The entries below contain a line with "When ordered AgIn<sub>0.5</sub>Al<sub>0.5</sub>Te<sub>2</sub>" and a line with "When Mn<sub>2</sub>Al<sub>8</sub>C<sub>5</sub> (0001)". Quote exactly those two lines and all lines between them.
★ ★ ★ ★ ★
| Compound | Symmetry | System | Method | Remark | Result |
|---|---|---|---|---|---|
| InGaZnO4 | P2/m | Au on Ga's site, Ga and Zn ordered in rows, charge +1, spin 1/2, about Cs symmetry, nucleus: Ga with 5 O at 1.89 to 2.10 Å, 2.1 Å from the atom with the most spin | r2SCAN on HSE06 geometries | - | nuclear quadrupole coupling constant (NQCC) of gallium-69 19.5 MHz; net spin within the atom's Voronoi cell -0.005 electrons |
| wurtzite GaN | P6₃mc, #186 | W interstitial (Wᵢ), charge +3, spin 1/2, about Cs symmetry, nucleus: Ga with 4 N at 1.88 to 2.10 Å and 1 Ga at 2.49 Å, 3.75 Å from the atom with the most spin, mean of 2 alike | DFT-HSE06 | - | nuclear quadrupole coupling constant (NQCC) of gallium-69 -47.4 MHz; nuclear quadrupole coupling asymmetry η 0.79; net spin within the atom's Voronoi cell 0.004 electrons; PAW-sphere s spin population of the atom 0.001 electrons; local p-channel spin population (PAW-sphere projection) 0.002 electrons |
| β-Ga₂O₃ | C2/m, #12 | substitutional C impurity at the O site (C_O), charge +3, spin 1/2, on the O site with 3 Ga at a mean 1.91 Å, about C1 symmetry, nucleus: Ga with 5 O at 1.88 to 2.04 Å, 2.48 Å from the atom with the most spin | PBEsol on HSE06 geometries | this charge is never the stable one | nuclear quadrupole coupling constant (NQCC) of gallium-69 23.3 MHz; net spin within the atom's Voronoi cell 0.034 electrons |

First-principles data

With GGA-PBEsol, we obtain for a free-standing 2D crystal of GaInTe$_2$ (remark: doubtful) a VBM depth below vacuum of 5.28 eV. Calculations on a free-standing 2D crystal of Ge$_2$SSe (+4.8% equibiaxial in-plane strain) with GGA-PBE yield a VBM depth below vacuum of 5.26 eV. Calculations on a free-standing 2D crystal of Bi$_4$PbSnTe$_8$ with r²SCAN (remark: doubtful) yield a VBM depth below vacuum of 5.44 eV. Calculations on a free-standing 2D crystal of SnSSe (-0.75% in-plane uniaxial strain perpendicular to the shortest lattice vector) with HSE06@PBE (remark: doubtful) yield a VBM depth below vacuum of 6.82 eV.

First-principles data

At the ωB97X-D3(BJ) level, gaseous Rh(NH2)(OAc)2 (name: bis(acetato)(amido)rhodium) shows a largest O-Rh-O angle of 170 degrees.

Calculated properties

(0 1 0) Cs2AgCuO2 surface (space group #12), 11.8 Å film / revPBE / ionization energy: 2.0 eV
3R-WS2 (space group R3m), sheet, 2 layers / HSE06@PBE / calculated VBM–CBM gap: 1.9 eV [expt.: WS2 (R3m): optical gap 2.12 eV (nanostructure, 1 layer, 12 K, reflection contrast)]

Simulation summary

We ran r2SCAN on Be<sub>2</sub>Mn<sub>2</sub>Al<sub>3</sub>Rh<sub>5</sub>Se<sub>16</sub> (100) (P2) (remark: may be polar) and found that its surface energy is 0.77 J m-2.
When CaCuPt2O6 (Cmmm) is calculated with r²SCAN+U, the largest atomic magnetic moment is 0.60 μ_B, the saturation magnetization is 0.00 T and the ferromagnetic stabilization energy relative to the lowest competing magnetic order is -5 meV per magnetic atom.
When GaHfNbO<sub>6</sub> (P2<sub>1</sub>/c) is calculated with r²SCAN with the gap of HSE06, with independent particles, the 193 nm k value of the film is 0.91 and the film refractive index at 193 nm is 2.81.
When In<sub>3</sub>Br<sub>4</sub> (Pm-3m) is calculated with r²SCAN+rVV10, from the Fermi surface, the mean intraband plasma frequency is 3.31 eV.
When ordered AgIn<sub>0.5</sub>Al<sub>0.5</sub>Te<sub>2</sub> (P222<sub>1</sub>) is calculated with r2SCAN, the average volume per atom is 32.4 Å³ per atom.
We ran Boltzmann equation in the hybrid HSE06 on Li6TaSe4Br3 (R3) (temperature: 300) and found that its direction-averaged lattice thermal conductivity κ<sub>lat</sub> at 300 K from the HSE06 phonon BTE is 2.34 W/(m·K), its κ<sub>L</sub> along the lowest-κ direction at 300 K (HSE06, BTE) is 2.31 W/(m·K), its lattice thermal conductivity anisotropy ratio κ<sub>max</sub>/κ<sub>min</sub> at 300 K (BTE, HSE06) is 1.02, its mean relative phonon linewidth at 300 K (HSE06) is 2.8 % and its off-diagonal share of the lattice thermal conductivity at 300 K in an HSE06 BTE calculation is 6.10 %.
When Mn<sub>2</sub>Al<sub>8</sub>C<sub>5</sub> (0001) (R-3m) is calculated with r2SCAN, the surface energy is 1.17 J m-2.
When BaCuAs<sub>2</sub>O<sub>7</sub> (P2<sub>1</sub>/c) is calculated with r²SCAN+U, the largest atomic magnetic moment is 0.73 μ_B, the saturation magnetization is 0.00 T and the ferromagnetic stabilization energy relative to the lowest competing magnetic order is -2 meV per magnetic atom.
We ran r2SCAN on CuAlSi<sub>2</sub>As<sub>4</sub> (Pc) and found that its mass density is 4.40 g/cm^3, its energy above the lowest-energy combination of other phases is 11 meV atom⁻¹ and its E<sub>coh</sub> per atom is 3.77 eV per atom.
When the (0001) surface of TlBiS2 (R-3m) is calculated with r²SCAN+rVV10, the surface energy is 0.34 J m-2.
We ran r²SCANh on BiTiTaO6 (Pna21) and found that its average volume per atom is 12.2 Å³ per atom.
We ran r2SCAN on ordered CaPbZr<sub>0.5</sub>Ti<sub>1.5</sub>O<sub>6</sub> (001) (P1) (remark: may be polar) and found that its surface energy is 1.24 J m-2.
★ ★ ★ ★ ★
TASK RESPONSE:
When ordered AgIn<sub>0.5</sub>Al<sub>0.5</sub>Te<sub>2</sub> (P222<sub>1</sub>) is calculated with r2SCAN, the average volume per atom is 32.4 Å³ per atom.
We ran Boltzmann equation in the hybrid HSE06 on Li6TaSe4Br3 (R3) (temperature: 300) and found that its direction-averaged lattice thermal conductivity κ<sub>lat</sub> at 300 K from the HSE06 phonon BTE is 2.34 W/(m·K), its κ<sub>L</sub> along the lowest-κ direction at 300 K (HSE06, BTE) is 2.31 W/(m·K), its lattice thermal conductivity anisotropy ratio κ<sub>max</sub>/κ<sub>min</sub> at 300 K (BTE, HSE06) is 1.02, its mean relative phonon linewidth at 300 K (HSE06) is 2.8 % and its off-diagonal share of the lattice thermal conductivity at 300 K in an HSE06 BTE calculation is 6.10 %.
When Mn<sub>2</sub>Al<sub>8</sub>C<sub>5</sub> (0001) (R-3m) is calculated with r2SCAN, the surface energy is 1.17 J m-2.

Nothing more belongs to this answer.